The title story, “The Book of Life,” begins and ends with the Days of Awe—a ten-day period of introspection in the Jewish faith between Rosh Hashanah and Yom Kippur—during which the characters, long-standing family friends, inadvertently trade one act of infidelity for another. Abe, a normally faithful husband, takes an uncharacteristic misstep that reels him headlong towards a swift and unexpected retribution. “He was not the sort of man to do such a thing. This was something he knew, unquestionably, in his heart.” Yet, Abe acts exactly as “the sort of man” he believes himself incapable of becoming, undermining the confidence that previously shored his convictions. When the tables are turned, “Suddenly, he found himself quite unsure what to think,” and irony overshadows his Day of Atonement.

Likewise, Eric, in “Our Portion, Our Rock,” blurs the lines between friendship and romantic love. After falling victim to an interminable string of sad events, he turns to a good friend, who’s married to his best friend, for illicit comfort. In “Beyond Any Blessing,” Daniel and Shari, once childhood sweethearts, struggle to maintain the physical boundaries against their unrelenting affection. Daniel, now married to Denise, tells the reader, “The best love affairs, I’d learned, die with incredible slowness.” When temptation persists, Shari holds her ground by mimicking a Shomer Negiah, an Orthodox Jew who restricts physical contact with a member of the opposite sex:

“It was a choice they made. But they always tried to find ways to circumvent it. They’d put a blanket between themselves and a boy and they’d hug or they’d hold hands with gloves on.”

“That sounds horrible.”

“It’s a way of cheating the forbidden,” she said, and then she sat up in bed, took a piece of her bedsheet, wrapped it around her hands, and softly, as if she were afraid that she might hurt me, she put her hand flat against my heart.

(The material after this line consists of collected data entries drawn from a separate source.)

First-principles data

InAl5N3As3 in Cm by r²SCAN50 => computed max. energy gap near EF 2.599 eV, computed energy gap between occupied and unoccupied states 2.599 eV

{"formula": "gas-phase reaction CuF2 → CuF + F", "xc": "PBE0-D3(BJ)", "Cu-L bond length in the reactant (L = leaving ligand, bound through F) [Å]": 1.717, "total bond order to the leaving ligand (Wiberg-Mayer analysis)": 0.44, "relaxed force constant of the cleaved bond, before cleavage [N/m]": 429, "Bader charge of the leaving ligand in the reactant [e]": -0.69, "vertical electronic dissociation energy (unrelaxed fragments) [kJ mol⁻¹]": 374}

Calculated properties

Calculations on a titanium atom occupying a silicon lattice site (TiSi) in β-silicon nitride (#176) (charge -2, spin 1, about Cs symmetry, nucleus: N with 3 Si at 1.72 to 1.76 Å, 3.25 Å from the atom with the most spin) with r2SCAN on HSE06 geometries yield a quadrupolar coupling constant C_Q for nitrogen-14 of -2.22 MHz and a Voronoi spin population of the atom of 0.025 electrons.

First-principles data

Ni(CO)$_{3}$(NH$_{3}$)⁺ → Ni(CO)$_{3}$⁺ + NH$_{3}$ (gas phase) / ωB97M-V//ωB97X-D3(BJ) (remark: not checked against measurements; far from the other functionals; the double hybrid and the other functionals disagree) / ΔE of dissociation at 0 K: 1.44 eV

DFT results

Within r2SCAN meta-GGA, ordered Zr<sub>0.5</sub>Ti<sub>0.5</sub> (No. 221) (at the lattice parameters of ZrRh) is found to have an electronic density of states near the Fermi level (within about 0.2 eV) of 1.702 states/eV per atom and a mean Fermi speed of 3.694 10⁵ m/s.
Within r2SCAN meta-GGA, Mo3ReS4Se4 (P-6m2) (remark: doubtful: it includes the strain energy of another functional's geometry) is found to have an enthalpy of formation of -0.68 eV/atom.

Computed values

formula, symmetry, method, remark, calculated E_gap [eV]
orthorhombic LiGe2As3, Imm2, HISS+SOC, doubtful, 0.68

Calculated properties

[RPBE] Al2Y (Fd-3m) (remark: not checked against measurements): e-ph coupling constant = 0.359, transport lambda from the Eliashberg transport spectral function, 2∫α²_trF(ω)/ω dω = 0.375, logarithmic mean phonon energy, ω_log = 21.1 meV
[ωB97M-V//r2SCAN+rVV10] NiCl2(10-14), reaction Ni(OCH3)2* → Ni vacancy + Ni(OCH3)2(g) at a top Ni atom (originally bonded to 5 Cl), 1.44 nm² cell (remark: not checked against measurements): energy to desorb the etch product = 4.31 eV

DFT results

Formula & Space group & Theory & Result \\
\hline
Tl2InI5 & Cm & r2SCAN+rVV10 & In–I nearest-neighbor distance 2.74 Å; Tl–I nearest-neighbor distance 3.38 Å \\
CaMg3Cu2 & P6/mmm & r2SCAN & Mg–Cu nearest-neighbor distance 2.70 Å; Ca–Cu nearest-neighbor distance 3.06 Å \\
LaPd3In2 & Pnma & r2SCAN & Pd–In nearest-neighbor distance 2.72 Å; La–Pd nearest-neighbor distance 2.94 Å \\
Au5In2Sb2 & P-3m1 & r2SCAN & NN Au–Au separation 2.78 Å; Au–In nearest-neighbor distance 2.80 Å; Au–Sb nearest-neighbor distance 2.84 Å \\
ZrTi2Ga4 & I4/mmm & r2SCAN & NN Ga–Ga separation 2.55 Å; NN Ti–Ti separation 2.72 Å; Zr–Ga nearest-neighbor distance 2.81 Å \\
Sm2PdGa12 & P4/nbm & r2SCAN & NN Ga–Ga separation 2.43 Å; Pd–Ga nearest-neighbor distance 2.54 Å; Sm–Ga nearest-neighbor distance 3.16 Å \\
Ac6NpO12 & R-3 & r2SCAN+U & Np–O nearest-neighbor distance 2.10 Å; Ac–O nearest-neighbor distance 2.44 Å \\
YRhZn & P-62m & r2SCAN & Rh–Zn nearest-neighbor distance 2.60 Å; Y–Rh nearest-neighbor distance 2.89 Å \\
amorphous InGaZnO4, O atom (bonded to 3 In and 1 Ga; to 2 In and 1 Ga without the defect; 2.97 Å from the defect) at interstitial H (charge -1; as H on metal; nearest metals Ga at 1.6 Å, In at 2.1 Å, In at 2.7 Å, Zn at 3.3 Å and In at 3.4 Å) | DFT (r2SCAN) (remark: not checked against measurements; a learned potential made the glass; usually not the lowest form at this charge; without the cell's charged background, about 0.2 eV higher per unit of positive charge; with the core hole its sign may differ) | initial-state O 1s core-level binding energy shift relative to the O average in the defect-free film -0.02 eV | O 1s binding energy shift without final-state effects, relative to the same atom in the absence of the defect 0.40 eV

Y8Si11 in Imm2, (011)-oriented surface, Si-terminated, with Si beneath; r2SCAN; work function: 4.14 eV
cubic Laves phase YIr2, (111)-oriented surface, terminated by half a plane of Ir, with Y beneath; r2SCAN; work function: 3.00 eV
A15 Ta3Au in Pm-3n, (110) surface, ending in Ta over Ta and Ta; r2SCAN; work function: 3.64 eV
Mg4In2N in I4_1/amd, (101)-oriented surface, In-terminated, with Mg, In and Mg beneath; r2SCAN; work function: 3.97 eV
LaFe4Al8 in I4/mmm, (101) surface, ending in Al over Fe2Al2; r2SCAN; work function: 4.28 eV
Ti3Mn2In in P4/mmm, (101) surface, ending in half a plane of TiIn over Ti; r2SCAN; work function: 3.94 eV
DyCuSi in P63/mmc, (0001) surface, ending in CuSi over Dy; r2SCAN; work function: 5.05 eV
Ba4Nb3O12 in P6_3mc, (10-10)-oriented surface, terminated by half a plane of O, with Ba3Nb2O3 beneath; r2SCAN; work function: 5.78 eV
Heusler Rh2CuSn in Fm-3m, (100) surface, ending in half a plane of CuSn over 2 Rh; r2SCAN; work function: 4.52 eV
Nb5Mn4P4 in I4/m, (110)-oriented surface, Mn-terminated, with Mn beneath; r2SCAN; work function: 3.55 eV
Mg5Ga2 in Ibam, (010) surface, ending in half a plane of Mg over Mg and Ga; r2SCAN; work function: 3.66 eV
MgZr2Ti in P4/mmm, (100)-oriented surface, terminated by half a plane of MgTi, with 2 Zr beneath; r2SCAN; work function: 3.59 eV
Y5AgTe4 in I4/m, (101) surface, ending in Te over Y and Te; r²SCAN+rVV10; work function: 3.90 eV
TiRuSi in Ima2, (011)-oriented surface, terminated by 2 Ru, with 2 Si and 2 Ti beneath; r2SCAN; work function: 4.31 eV
ZrFeP in Pnma, (100)-oriented surface, Zr-terminated, with Zr beneath; r2SCAN; work function: 3.48 eV
Sc2AuZn in P4/mmm, (110)-oriented surface, terminated by 2 Sc, with AuZn beneath; r2SCAN; work function: 3.43 eV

Despite the rituals and themes inherent to Judaism and referenced in many of the stories, the conflicts on the page translate to any reader concerned with issues of identity, loss, and frustrated desire. There is also appeal in the good dose of wit that tempers some rather tragic events. As one of Nadler’s characters puts it, “The line between humor and sadness is especially thin.” As in life, there are laugh-out-loud moments within the direst of situations.

Several of the stories revolve around family tensions and father/son dynamics. In “Winter on the Sawtooth,” Lewis’s newly devout son, Josh, returns home from college to grapple with his parents’ pending divorce. While Josh is shocked by his mother’s sudden impropriety and his father’s relaxed attitude, Lewis tries to field his son’s awkward questions about his wife’s behavior:

What I want to say is that her taking a lover is, in my opinion, a reaction to Josh going away, first the fear of it, and then the actuality of his absence. This is her way of filling an empty nest she wants nothing to do with, a crazy way of complicating her life. I may be wrong, of course. Peggy once told me that being wrong was a skill at which I was particularly gifted. But I can’t say any of this to my son.

In “Visiting,” Jonathon takes his disgruntled teenaged son, Marc, on a road trip to meet a grandfather that Marc never knew existed. Jonathan’s attempt to express confidence in his decision quickly pales as he drives closer to his childhood home, rife with bad memories. When Jonathon tells Marc an appalling secret about his childhood, thereby revealing his overt vulnerability, the barrier begins to break down between father and son.

Finally, in “The Moon Landing” and “Catherine and Henry,” read to explore ways in which some relationships can heal and forgive, and thereby transform, but perhaps never return to the way they once existed.

In fact, there’s not a story in the bunch that doesn’t express multiple levels of transformation as the result of characters doing the hard work of looking at their lives with an unqualified honesty. Whether victims of fate or perpetrators of misdeeds, and with little left to lose, the characters’ ability to persevere leaves readers believing in second chances.